Clearstone Tightens with TiE, Loosens Ties with Lassila

A rising tide doesn’t lift all boats, as far as Clearstone Venture Partners is concerned. Despite a sanguine investing environment, lucrative investing opportunities, and a new $200 million fund, the 7-year-old firm is working hard to communicate that it’s no run-of-the-mill venture firm.

For starters, Clearstone has altered its lineup. Most notably, Erik Lassila, a longtime managing director at the firm – and before that, a general partner at Charter Ventures – will leave the firm at an as-of-yet undetermined time.

Though Lassila remains on the firm’s website and is even scheduled to speak at an upcoming conference on behalf of Clearstone, firm founder and Managing Director Bill Elkus says, “Erik, who remains a managing director of our second fund, is not a part of our third fund. He’ll be pursuing another project within the VC community.” Lassila isn’t announcing yet what that is, though he remains at Clearstone’s Menlo Park, Calif.-based office for now.

In closing its third fund last week, the firm also announced that it has promoted two people. Sumant Mandal, who joined Clearstone in 2000 as a principal, has been named a managing director, and Vish Mishra, who has been working with Clearstone for the past three years as a venture partner, has been named senior venture partner.

The two promotions have a lot to do with Clearstone’s past and, it hopes, future deal flow. Both Mandal and Mishra are charter members of TiE, also known as The Indus Entrepreneurs, which represents a worldwide network of entrepreneurs, investors and other professionals of South Asian descent. Mishra is the chair of TiE’s conference committee, and according to Elkus, the organization has “been the source of half our Northern California deal flow.” Though it’s not unusual for a venture firm to have close ties to TiE, Elkus also points out that the firm attends a lot its conferences and acts as a sponsor for various TiE events.

Clearstone’s ties to TiE have resulted in a number of investments, too, he says, including wireless LAN infrastructure provider Meru Networks; Mimosa Systems, which sells email recovery software and services to enterprises; and semiconductor company SiNett.

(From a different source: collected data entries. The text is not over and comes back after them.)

{"compound": "α-PbO2-type MgF2", "method": "r2SCAN", "ρ_calc [g/cc]": 3.22, "decomposition energy ΔE_d (compound minus competing phases) [meV per atom]": 7, "crystal binding energy relative to isolated atoms [eV atom⁻¹]": 4.98, "experimental value": "MgF2 (P42/mnm): cohesive energy = 336.82 kcal/mol (single crystal, atomization enthalpy at 298.15 K); MgF2 (sellaite, P42/mnm): density = 3.15 g/cm³ (specific gravity)"}
{"compound": "Mn6Fe7", "space_group": "I4/mmm", "method": "r2SCAN, for the best-conducting or the mean polarisation", "remark": "above a zero of ε1 at 0.81 eV that is too damped to count", "lowest plasmon energy for the electric field along the most conductive direction or averaged over directions [eV]": 15.70}
{"compound": "CaFe2O4-type SrY2O4", "method": "r2SCAN", "volume per atom [Å³/atom]": 14.6, "experimental value": "volume = 14.58 Å³/atom (diffraction)"}
{"compound": "SrZrO3(010)", "space_group": "Pnma", "method": "r2SCAN+rVV10", "surface energy [J m-2]": 1.44}
{"compound": "Cr5Si3", "space_group": "I4/mcm", "method": "r2SCAN", "highest magnetic moment on any atom [μB]": 2.34, "net magnetization [T]": 0.00, "Fermi-level spin polarization magnitude [%]": 0.00, "lowest energy among non-FM spin configurations, referenced to FM [meV per magnetic atom]": -91}
{"compound": "Sn2O3", "space_group": "R-3", "method": "r2SCAN", "ρ_calc [g/cc]": 5.34, "decomposition energy ΔE_d (compound minus competing phases) [meV per atom]": 58, "crystal binding energy relative to isolated atoms [eV atom⁻¹]": 4.59}
{"compound": "CaSnO3", "space_group": "Pnma", "method": "HSE06", "heat of formation [eV atom⁻¹]": -2.30}
{"compound": "orthorhombic CaHfO3", "space_group": "Pnma", "method": "DD-r2SCANH with spin-orbit coupling", "computed energy gap [eV]": 7.21}
{"compound": "BaCd4Ge2(221)", "space_group": "P42/mnm", "method": "r2SCAN", "surface energy [J m-2]": 0.57}
{"compound": "SiTeS", "space_group": "P21/c", "method": "strained cells' stresses (r2SCAN+rVV10)", "longitudinal modulus used as AMSET input [GPa]": 24}
{"compound": "ScTiB4", "space_group": "P6/mmm", "method": "r2SCAN+rVV10, for the best-conducting or the mean polarisation", "remark": "above a zero of ε1 at 1.24 eV that is too damped to count", "lowest plasmon energy for the electric field along the most conductive direction or averaged over directions [eV]": 21.34}
{"compound": "La3IrO7", "space_group": "Cmcm", "method": "r2SCAN", "ρ_calc [g/cc]": 7.50, "decomposition energy ΔE_d (compound minus competing phases) [meV per atom]": -3, "crystal binding energy relative to isolated atoms [eV atom⁻¹]": 6.39}
{"compound": "Au4InSb3", "space_group": "P-6m2", "method": "r2SCAN+rVV10", "heat of formation [eV atom⁻¹]": -0.06}
{"compound": "ZnAlAsS", "space_group": "Pmn21", "method": "r2SCANh", "computed energy gap [eV]": 2.71}
{"compound": "HoAu3Al7", "space_group": "R-3c", "method": "r2SCAN+rVV10, from the Fermi surface", "average plasma frequency ω_p [eV]": 3.58}
{"compound": "ScInS3", "space_group": "Cmc21", "method": "r2SCAN", "ρ_calc [g/cc]": 3.53, "decomposition energy ΔE_d (compound minus competing phases) [meV per atom]": 45, "crystal binding energy relative to isolated atoms [eV atom⁻¹]": 4.49}
{"compound": "K2NiF4-type Ba2SnO4", "method": "HSE06", "heat of formation [eV atom⁻¹]": -2.40}
{"compound": "NiGeO3", "space_group": "R-3", "method": "HSE06", "phonon mean free path at which the normalized cumulative κ_L reaches 0.5 (BTE with HSE06, T = 300 K) [nm]": 66.5, "fractional four-phonon scattering rate Γ_4/Γ_tot of heat-carrying phonons at room temperature from the HSE06 Boltzmann transport equation (BTE) [%]": 3.3}
{"compound": "V2Cr2C3", "space_group": "C2/m", "method": "r2SCAN", "volume per atom [Å³/atom]": 9.8}
{"compound": "CaPd5Ge", "space_group": "P4/mmm", "method": "r2SCAN", "r2SCAN electron-phonon resistivity at room temperature in the lowest-resistivity direction [uOhm cm]": 7.60, "resistivity anisotropy ρ_max/ρ_min (r2SCAN)": 1.08, "phonon contribution to the resistivity at 77 K (Ziman formula, r2SCAN meta-GGA) [uOhm cm]": 1.42, "phonon-limited temperature coefficient of resistivity α (300 K) [% per K]": 0.355, "Drude mean free time of electrons at room temperature from the r2SCAN functional [fs]": 32.8, "plasma energy ħω_p (r2SCAN) [eV]": 4.33}
{"compound": "scheelite-type SrMoO4", "space_group": "I41/a", "method": "r2SCANh", "high-frequency dielectric constant": 3.36, "frequency of the softest optical mode at the Brillouin-zone center [cm^-1]": 98, "ω_max(Γ) with LO–TO splitting [cm^-1]": 935}
{"compound": "Hf2ZrN4", "space_group": "Cmcm", "method": "r2SCAN", "magnetic moment [μB/atom]": 0.00}
{"compound": "Ca2P2Se6(010)", "space_group": "P21/c", "method": "r2SCAN", "surface energy [J m-2]": 0.30}
{"compound": "ScTiO3", "space_group": "R-3", "method": "r2SCAN+U", "volume per atom [Å³/atom]": 11.2}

“We recognize that there are a lot of VC firms in Northern California,” Elkus says. “We’re not so arrogant to think that [entrepreneurs] will put us at the top of their list, so we’re always looking for an edge.”

Stressing the Differences

The new fund took nearly a year to assemble. Limited partners include the California Public Employees’ Retirement System, the University of California and the State of Michigan, among other public pension funds. The firm – formerly known as Idealab Capital Partners – says that accepting LP commitments from funds that are subject to Freedom of Information Act disclosures is only one way of differentiating itself. Another way that it is trying to set itself apart is by offering entrepreneurs a financial reward.

To wit, unlike so many in Silicon Valley who maintain that they invest in people, not in trends, Clearstone is reaching out to entrepreneurs and technologists. “We have some ideas and some money to invest and we’re calling on entrepreneurs to realize those ideas,” says Managing Director Jim Armstrong, who runs Clearstone’s office in Santa Monica, Calif.

Armstrong isn’t exaggerating about this shout-out. Back in January, he told Business 2.0 magazine that he was willing to invest in “a company that is Plaxo meets Evite meets LinkedIn.” Clearstone doesn’t appear to have invested in anything like that just yet. Its latest investments include DiVitas Networks, which unites wireless, office, and video communications in a common infrastructure; management software startup Integrien; enterprise compliance software company Certus; and SupplyFX, which develops software to match buyers and sellers of electronic parts.

Armstrong says that he’s currently prowling for someone who can create a better solution to Microsoft Exchange. “It’s doubtful that we’ll find a fully formed company, so we’re talking to individuals about how to get all your information in your email, yet process it in other applications. I’m talking with someone in Atlanta [about the idea] right now, in fact.”

Also, Clearstone is stressing its Southern California presence, which has an enormous economy, but a nascent venture industry that pales in comparison to its Northern California kin. Armstrong says that Clearstone has “excellent contacts in the aerospace, government and mobile applications” communities, including in San Diego, and that the firm’s presence gives it a competitive edge in getting in deals.

“There aren’t a lot of VCs down here,” Armstrong says. “We can make introductions that Silicon Valley investors can’t make.”

Neither Armstrong nor Elkus would discuss the terms of Clearstone’s new fund, but they conceded that fund-raising took about a year, in large part, they say, because of the formal and extensive due diligence process institutional investors are conducting these days. Also, Elkus says the firm had to negotiate with the public pension investors to “safeguard our requirements about keeping specific companies’ information confidential.”

Perhaps its next go round will be easier, though Clearstone will need some big wins. Its first, $105 million, fund, raised in 1998, did well in spite of its emphasis on Internet deals, with payoffs coming from the the IPOs of GoTo.com, MP3.com and NetZero. Its $350 million second fund, closed in ’99, has had just one standout winner so far: PayPal, which went public in 2002 and was later acquired by eBay.